Thanks for the write-up, Lars! For me, it raises a couple of compelling issues or problems, and the neat thing about problems (unlike, say, conditions) is that they can more or less be solved.
First, in respect to the order of the day, we spent our first hour looking at a functioning Dotlrn 1.0 site so we might introduce our designers to the basic functionality that the interface would have to address, and we accepted it as a given, as I understand it, because we have a limited budget and mandate to make it pretty and with some attention to improving functionality and code structure but not much. The problem with this is that there are components that made sense before but might not make much sense now, and my call to give the designer some license was to give her some space to help us rethink what we are doing "on the fly", so to speak: she can see things the rest of us likely can not so easily: we are too close to the functionality.
Second, since we have inherited all this baggage, including code and our habitual way of looking at it, and since we are not consulting everyone all the time and don't want to offend anybody, it is much easier for us to add stuff then cut things away and re-organize things. This means we add and add to the point that the whole design, in my view, has became incredibly top-heavy, adding a terrific tax on the user. Hence, my call for simplification to make it easier for the user who, as I have argued, has a limited number of things to do in a given session and has no need for most of it most of the time.
Third, over-riding principle was to "make it pretty", but not "make it simple", and if we had begun with "make it simple" we would likely have ended up with something far different. We did not, for example, begin with user scenarios based on a needs assessment based on empirical research. I think it is fair to say that our task was defined, basically, as stacking the old bricks in new ways. We did not start from a usability study of, say, three different course structures and needs and as these needs changed over the beginning, middle, and end of the course. For example, courses typically start with the problem of presenting a syllabus, organizing meetings, and presenting materials. After a few weeks, students are making presentations and working on projects. At the end, homework is being submitted and evaluated. Each of these involves different proportions of application use: syllabus and file storage to start, then sub-groups and forums, then adding of minutes, reports, and homework as well as feedback. There are other models, to be sure, but I think this illustration suggests how general and function-oriented has been our solution thus far, and that this is a liability.

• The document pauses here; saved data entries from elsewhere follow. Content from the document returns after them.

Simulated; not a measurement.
{"formula": "AgPdSbSe3", "space_group": "P2_12_12_1", "property": "refractive index and optical absorption", "method": {"name": "r²SCAN+rVV10 by independent particles, moved to HSE06's gap, without excitons, local fields, phonons or spin–orbit coupling", "program": "dft", "known_error": "In our tests on 54 crystals with direct gaps over 1.2 eV, it missed the refractive index measured below the gap by 3% on average, while Abbe numbers were about a quarter too high, and absorption near the edge was often only half the measured."}, "notes": ["If p, d or f levels of Sb form a band edge, spin–orbit coupling mixes them, which can brighten a weak or forbidden transition, though not one that parity forbids, and can shrink the spread between polarisations.", "The onsets share the error of HSE06's gap. In our tests on nine compounds of Pd, Pt or Ir without moments, none an oxide, fluoride or chloride, HSE06 missed the measured gap by 0.3 eV on average, either way.", "Coordinates of k are in the reciprocal axes of the conventional cell.", "The remaining notes are on the crystal's structure and ground state.", "r²SCAN+rVV10 puts Cu's and Ag's filled d levels too high, so such a compound's gap is typically 0.6 to 1.1 eV too narrow, and can close."], "caution": "The crystal's structure or ground state is in some doubt; see the notes after the results.", "structure": {"cell": {"a": 4.88, "b": 8.28, "c": 14.028}, "sites": [["Ag", "4a", 0.0488, 0.1841, 0.4493], ["Pd", "4a", 0.0247, 0.5944, 0.7402], ["Sb", "4a", 0.0597, 0.1801, 0.1324], ["Se", "4a", 0.1987, 0.1015, 0.9197], ["Se", "4a", 0.2422, 0.3336, 0.7076], ["Se", "4a", 0.3023, 0.444, 0.4012]], "relaxed_in": "r²SCAN+rVV10", "starting_structure": "a calculated one from the Open Quantum Materials Database"}, "values": {"refractive_index_at_long_wavelengths": 3.99, "electronic_permittivity": 15.9, "refractive_index_at_589_nm": 4.41, "refractive_index_at_589_nm_by_polarisation": {"along a": 3.82, "along b": 3.99, "along c": 5.27}, "birefringence_at_long_wavelengths": 0.545, "birefringence_at_589_nm": 1.441, "abbe_number": null, "onset_of_direct_absorption_at_1_per_μm_eV": 1.22, "onset_above_band_gap_eV": 0.18, "onset_of_direct_absorption_at_10_per_μm_eV": 1.44, "direct_absorption_at_589_nm_per_μm": 37, "efficiency_of_an_ideal_solar_cell_0.5_μm_thick_by_direct_absorption_percent": 27.7}, "ground_state": {"method": "r²SCAN+rVV10", "program": "dft", "energy_above_hull_meV_per_atom": 22, "magnetic_order": "none"}, "notes_on_the_results": {"notes": ["Every transition is moved up by 0.43 eV, which makes the least direct gap 1.08 eV, as in HSE06. The band gap in HSE06 is 1.03 eV, and without phonons nothing is absorbed between the two.", "The transition across r²SCAN+rVV10's least direct gap, at a point near k = (0.36, 0, 0), is weak: its Kane energy 2|p|²/m is 0.21 eV, as a mean over polarisations (0.64 along a, 0.00 along b and 0.00 along c). The first transition at that point whose mean Kane energy is 1 eV or more lies 0.94 eV higher.", "Some polarisation reaches 1 per μm at 1.10 eV, and at 1.23 eV all of them do, a spread of 0.13 eV. By axis, it is first reached at 1.10 eV along a, 1.23 eV along b and 1.21 eV along c. In between, the strongest absorption falls back to 1.2 per μm, at 1.22 eV.", "Up to 8 eV, the mean ε₂, smoothed by 0.1 eV, has peaks of 18 at 1.8 eV and 19 at 2.5 eV.", "Light of 589 nm lies above the direct gap, so the index there is the real part of a complex one, which we haven't tested and which can change fast with the wavelength. The mean index doesn't rise from 656 nm to 486, where it is 4.08 and 3.90, so it has no Abbe number.", "Sunlight (AM1.5G) offers 46.5 mA/cm² above the band gap of 1.03 eV, of which a film 500 nm thick on a mirror, with no reflection at its front, absorbs 40.8. With only the radiative loss of a perfect absorber with that gap, a film's efficiency would be 27.7%.", "The remaining notes are on the crystal's structure and ground state.", "The crystal's relaxation moved far from the starting structure."]}, "run_times": {"this_property": ["HSE06 single point with band energies (24 atoms, 30 k-points, bands at 13 k-points): 99 s on 32 vCPUs (AMD EPYC).", "HSE06 single point (24 atoms, 30 k-points): 48 s on 32 vCPUs (AMD EPYC).", "r²SCAN+rVV10 single point with independent-particle optics (24 atoms, 60 k-points, 30-point k-mesh for the optics, 325 bands, k·p interpolation between the k-points): 72 s on 16 vCPUs (AMD EPYC).", "r²SCAN+rVV10 single point with independent-particle optics (24 atoms, 60 k-points, 1 k-point for the optics, 55 empty bands): 75 s on 16 vCPUs (AMD EPYC).", "Together these used 2.0 vCPU-hours."]}}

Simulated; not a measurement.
{"formula": "La2YSn", "space_group": "P4/mmm", "property": "relaxed structure and formation energy", "method": {"name": "r²SCAN", "program": "dft", "known_error": "On alloys and other crystals with few anions or none in our tests, it missed measured formation enthalpies by 0.05 eV per atom and volumes by 1.5% on average. Its competing phases and elements may have used any of our builds. Put on one zero, their energies agreed within 0.13 meV per atom in nine of ten, but about one magnetic run in fifty ended in another state."}, "notes": ["The values with spin–orbit coupling rest on a further run, with no atom moved. All the others leave it out.", "The hull is built from a list of measured and predicted phases of these elements, in the same method. Most of those were relaxed by a learned potential and then loosely by DFT, which in a few left the potential's cell as it was.", "In our tests the cohesive energies of 22 transition metals missed by 0.4 eV per atom on average, and a compound carries its elements' errors in proportion.", "The states at the Fermi level are averaged over about 0.1 eV.", "The formation energy is relative to double hcp La, hcp Y (ferromagnetic in r²SCAN, unlike the real metal; the moments lower that metal by about 40 meV per Y atom) and grey Sn.", "Our list of phases has no other structure of this formula, so none was compared.", "r²SCAN puts grey tin, the reference for Sn, about 0.1 eV per atom too far below white tin, the metal (against the real difference in Mehl et al., arXiv:2010.07168). So a metal's formation energy can be about 0.1 eV too high for each Sn atom, as our fit to measured intermetallics also finds, with a wide scatter. That changes its energy above the hull only where elemental Sn is a competing phase."], "values": {"formation_energy_eV_per_atom": -0.51, "energy_above_hull_meV_per_atom": 68, "cohesive_energy_eV_per_atom": 4.32, "band_gap_eV": 0.0, "states_at_fermi_level_per_eV_per_atom": 1.03, "unenhanced_sommerfeld_coefficient_mJ_per_K2_per_mol_of_atoms": 2.43, "density_g_per_cm3": 6.57, "volume_Å3_per_atom": 30.68, "magnetic_order": "none", "formation_energy_with_spin_orbit_eV_per_atom": -0.51, "band_gap_with_spin_orbit_eV": 0.0, "states_at_fermi_level_with_spin_orbit_per_eV_per_atom": 1.03, "dimensions_of_bonding": 3, "is_polar": false, "nearest_neighbours_Å": {"La–La": 3.43, "Y–Sn": 3.43}, "neighbours": {"La": "4 La at 3.43 Å, 4 Y at 3.56 Å and 4 Sn at 3.56 Å [cuboctahedron]", "Y": "4 Sn at 3.43 Å and 8 La at 3.56 Å", "Sn": "4 Y at 3.43 Å and 8 La at 3.56 Å [cuboctahedron]"}, "lowest_mixture_of_other_formulas": [{"formula": "LaYSn", "space_group": "I4/mmm", "share_of_atoms": 0.75, "formation_energy_eV_per_atom": -0.771, "structure_is_from": "Alexandria"}, {"formula": "La", "share_of_atoms": 0.25}], "energy_above_that_mixture_meV_per_atom": 68}, "structure": {"cell": {"a": 4.856, "c": 5.203}, "sites": [["La", "2e", 0, 0.5, 0.5], ["Y", "1a", 0, 0, 0], ["Sn", "1c", 0.5, 0.5, 0]], "relaxed_in": "r²SCAN", "before_relaxation": {"source": "a calculated one from the Alexandria database", "space_group": "P4/mmm", "cell": {"a": 4.888, "c": 5.128}, "sites": [["La", "2e", 0, 0.5, 0.5], ["Y", "1a", 0, 0, 0], ["Sn", "1c", 0.5, 0.5, 0]]}}, "notes_on_the_results": {"notes": ["DFT reaches this structure both by itself and after a learned potential has taken the relaxation's first steps. No distortion of lower symmetry was looked for, except any that an order of spins or orbitals brings, so the crystal may be unstable against one.", "No lower state came from starting with parallel or opposed spins. The relaxation ended with a net 0.12 μB in its cell of 4 atoms, which counts as only a trace, so the final run had no spin."]}, "run_times": {"relaxation_and_ground_state": ["The learned potential PET-MAD, first guess at the structure, which DFT may not use (4 atoms): 17 s on 4 vCPUs (AMD EPYC).", "r²SCAN single point, 18 runs: from 6 s (4 atoms, 256 k-points, light settings) to 34 s (8 atoms, 128 k-points, spin-polarised, light settings) on 4 vCPUs (AMD EPYC), summing to 4.5 min.", "r²SCAN single point, 2 runs (8 atoms, 968 k-points, spin-polarised): 34 to 46 s each on 16 vCPUs (AMD EPYC).", "r²SCAN relaxation, 4 runs (4 atoms, spin-polarised): from 15 s (128 k-points, 3 steps) to 48 s (320 k-points, 6 steps) on 4 vCPUs (AMD EPYC), summing to 2.0 min.", "r²SCAN relaxation, 2 runs (4 atoms): 14 s (1,936 k-points, 4 steps) and 17 s (1,764 k-points, 5 steps) on 16 vCPUs (AMD EPYC).", "r²SCAN single point with band energies (4 atoms, 360 k-points, bands at 186 k-points): 12 s on 4 vCPUs (AMD EPYC).", "r²SCAN single point with density of states (4 atoms, 1,296 k-points): 20 s on 4 vCPUs (AMD EPYC).", "r²SCAN+SOC single point with density of states (4 atoms, 1,296 k-points): 22 s on 16 vCPUs (AMD EPYC).", "Together these used 65 vCPU-minutes."]}}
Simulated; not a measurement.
{"material": "amorphous Ga₁₃Se₅₅Te₃₂", "nominal_atomic_percent": {"Ga": 13.0, "Se": 55.0, "Te": 32.0}, "how_its_cells_were_made": "A learned potential (a NEP) cooled 6 melts of about 100 atoms (starting temperature 1200 K) at 0.7 K/ps, under 0.3 GPa, and another, PET-MAD, annealed them. VASP, in r²SCAN+rVV10 without spin, then relaxed each glass's atoms and volume at 0 K. The melts were cooled under a load, which was chosen to bring six trial glasses near their measured densities. So fast a quench leaves more disorder than a real glass has, and the composition may really crystallise or unmix.", "cells": 6, "density": {"method": "The volume that VASP's r²SCAN+rVV10 gave after the learned potential's quench.", "known_error": "It was about 4% under the measured density in 32 chalcogenide glasses and films.", "g_per_cm3": 4.97}, "thermal_conductivity": {"method": "Calculated by the harmonic theory of Allen and Feldman, in r²SCAN+rVV10 without spin, by our plane-wave PAW DFT code. That relaxed each cell's atoms again at its volume, to 0.003 eV/Å, and found its force constants by perturbation theory, at 420 eV and Γ. They were interpolated to 4×4×4 wavevectors, with the long-ranged forces of the Born charges. Those forces are left out in cells 2, 3, 4, 5 and 6, where the filled and empty levels at that k-point, which may be a defect's, lie within 0.5 eV, and the levels there are smeared by 0.05 eV. A mode's diffusivity sums its couplings to the others by the heat flux, and we gave that sum's delta function a Gaussian's standard deviation of 0.32 to 0.35 meV, which is four spacings of the lower half of the modes. The modes have Bose–Einstein statistics, and the structure is frozen at every temperature. Anharmonicity, the long free paths of sound waves, any electrons' heat and a film's interfaces are left out.", "known_error": "It usually reads low, and it failed its check on changes. For about 35 chalcogenide glasses and films at room temperature, it gave a median of about 0.75 of the measured value, and 0.6 to 1.15 for eight in ten. Most bulk selenides read about 0.7, as did Ge₂Sb₂Te₅, the best-measured film, while one laboratory's films and two Te-rich glasses mostly read high. It followed the changes among bulk Ge–Ga–Se glasses, but among like tellurides it did worse than assuming none. Other temperatures are unchecked, and many such glasses soften or crystallise below 600 K.", "numerical_tests": "In tests on about ten chalcogenide cells, another k-point moved the value at 300 K by up to 4%, and the recommended 500 eV by about 1% at most. Leaving out the Born charges' forces lowered it by 2 to 6%. VASP's force constants, with our own sum, gave 7% more in one cell. Twice the atoms moved GeSe₂'s by −1 ± 3%.", "at_300_k_w_per_m_k": 0.137, "its_standard_error_over_the_cells": 0.002, "by_cell_at_300_k_w_per_m_k": {"1": 0.135, "2": 0.137, "3": 0.142, "4": 0.13, "5": 0.144, "6": 0.135}, "thermal_diffusivity_at_300_k_mm2_per_s": 0.107, "by_temperature_w_per_m_k": {"100 K": 0.127, "150 K": 0.133, "200 K": 0.135, "250 K": 0.136, "300 K": 0.137, "400 K": 0.138, "500 K": 0.138, "600 K": 0.138}}, "minimum_thermal_conductivity": {"method": "Cahill and Pohl's formula, for comparison, with the speeds of sound from Voigt's averages of VASP's r²SCAN+rVV10 elastic constants. For those a learned potential proposed how the ions follow a strain.", "known_error": "It reads high. For about 35 chalcogenides, the value at 300 K was a median 1.3 times the measured one, and 1.1 to 2.1 for eight in ten. Such cells' Young's moduli average about 14% under the measured ones, so the speeds are probably a little low.", "longitudinal_and_transverse_speeds_km_per_s": [2.21, 1.19], "at_300_k_w_per_m_k": 0.25, "at_high_temperature_w_per_m_k": 0.26}, "thermodynamics": {"method": "Our harmonic sums over the same r²SCAN+rVV10 modes of our DFT code, at constant volume.", "known_error": "They weren't checked against measurements. They leave out anharmonicity, expansion, the glass transition and the configurational entropy.", "heat_capacity_j_per_g_k": {"100 K": 0.201, "150 K": 0.232, "200 K": 0.246, "250 K": 0.253, "300 K": 0.257, "400 K": 0.261, "500 K": 0.264, "600 K": 0.265}, "vibrational_entropy_at_300_k_j_per_k_and_mole_of_atoms": 44.7, "zero_point_energy_mev_per_atom": 22.8}, "vibrations": {"method": "Our sums over the same harmonic r²SCAN+rVV10 modes and Allen–Feldman diffusivities of our DFT code, with the cells pooled. A participation ratio is 1 where all atoms share a mode's energy equally.", "known_error": "They weren't checked against measurements. In four cells of various glasses, VASP's wavenumbers agreed within about 5 cm⁻¹ (root mean square). So small a cell describes the lowest band poorly, and overstates a localised mode's participation ratio.", "columns": ["per cent of the modes", "their mean diffusivity in mm²/s", "per cent of the conductivity at 300 K", "their mean participation ratio at Γ", "per cent of the infrared intensity at Γ, by the Born charges of cell 1"], "by_wavenumber_per_cm": {"0 to 20": [3.1, 0.42, 12.7, 0.32, 0.4], "20 to 40": [10.3, 0.263, 26.3, 0.43, 2.6], "40 to 60": [12.5, 0.185, 22.4, 0.45, 5.2], "60 to 80": [12.5, 0.133, 16.0, 0.44, 5.8], "80 to 100": [11.5, 0.098, 10.9, 0.39, 8.2], "100 to 120": [8.3, 0.062, 4.9, 0.3, 7.5], "120 to 140": [4.1, 0.031, 1.2, 0.15, 7.0], "140 to 160": [3.4, 0.016, 0.5, 0.07, 6.4], "160 to 180": [5.8, 0.02, 1.1, 0.11, 7.7], "180 to 200": [6.6, 0.021, 1.3, 0.13, 7.5], "200 to 220": [6.4, 0.018, 1.0, 0.12, 9.4], "220 to 240": [6.6, 0.017, 1.0, 0.11, 15.7], "240 to 260": [4.5, 0.012, 0.5, 0.1, 3.1], "260 to 280": [2.8, 0.009, 0.2, 0.07, 10.0], "280 to 300": [1.4, 0.007, 0.1, 0.07, 3.2], "300 to 320": [0.1, 0.0, 0.0, 0.06, 0.3]}}, "run_times": ["r²SCAN+rVV10 relaxation, perturbation theory with a field and Allen–Feldman sums in our DFT code (96 atoms): 3,834 s on 16 vCPUs (AMD EPYC).", "r²SCAN+rVV10 relaxation, perturbation theory and Allen–Feldman sums in our DFT code, 5 runs (98 to 102 atoms): 3,390 to 5,177 s each on 16 vCPUs (AMD EPYC)."]}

Fourth, to use a metaphor from Kant's aesthetics: there is a difference between knowing a pyramid by counting the bricks as an arithmetic series and knowing it as a geometric solid. When I work with databases and logic my head is in the former. When I compose my photographs and look at graphic design my head is more in the latter. When I look at the list Lars has offered I agree with every single thing. When I look at the whole, as I described, many of these things sit uncomfortably with each other. Hence, my suggestion that at this stage of the design we give the designer some space (license, mandate) to design a simpler, more comprehensive solution that users might read in a glance and find their way to using more comfortably.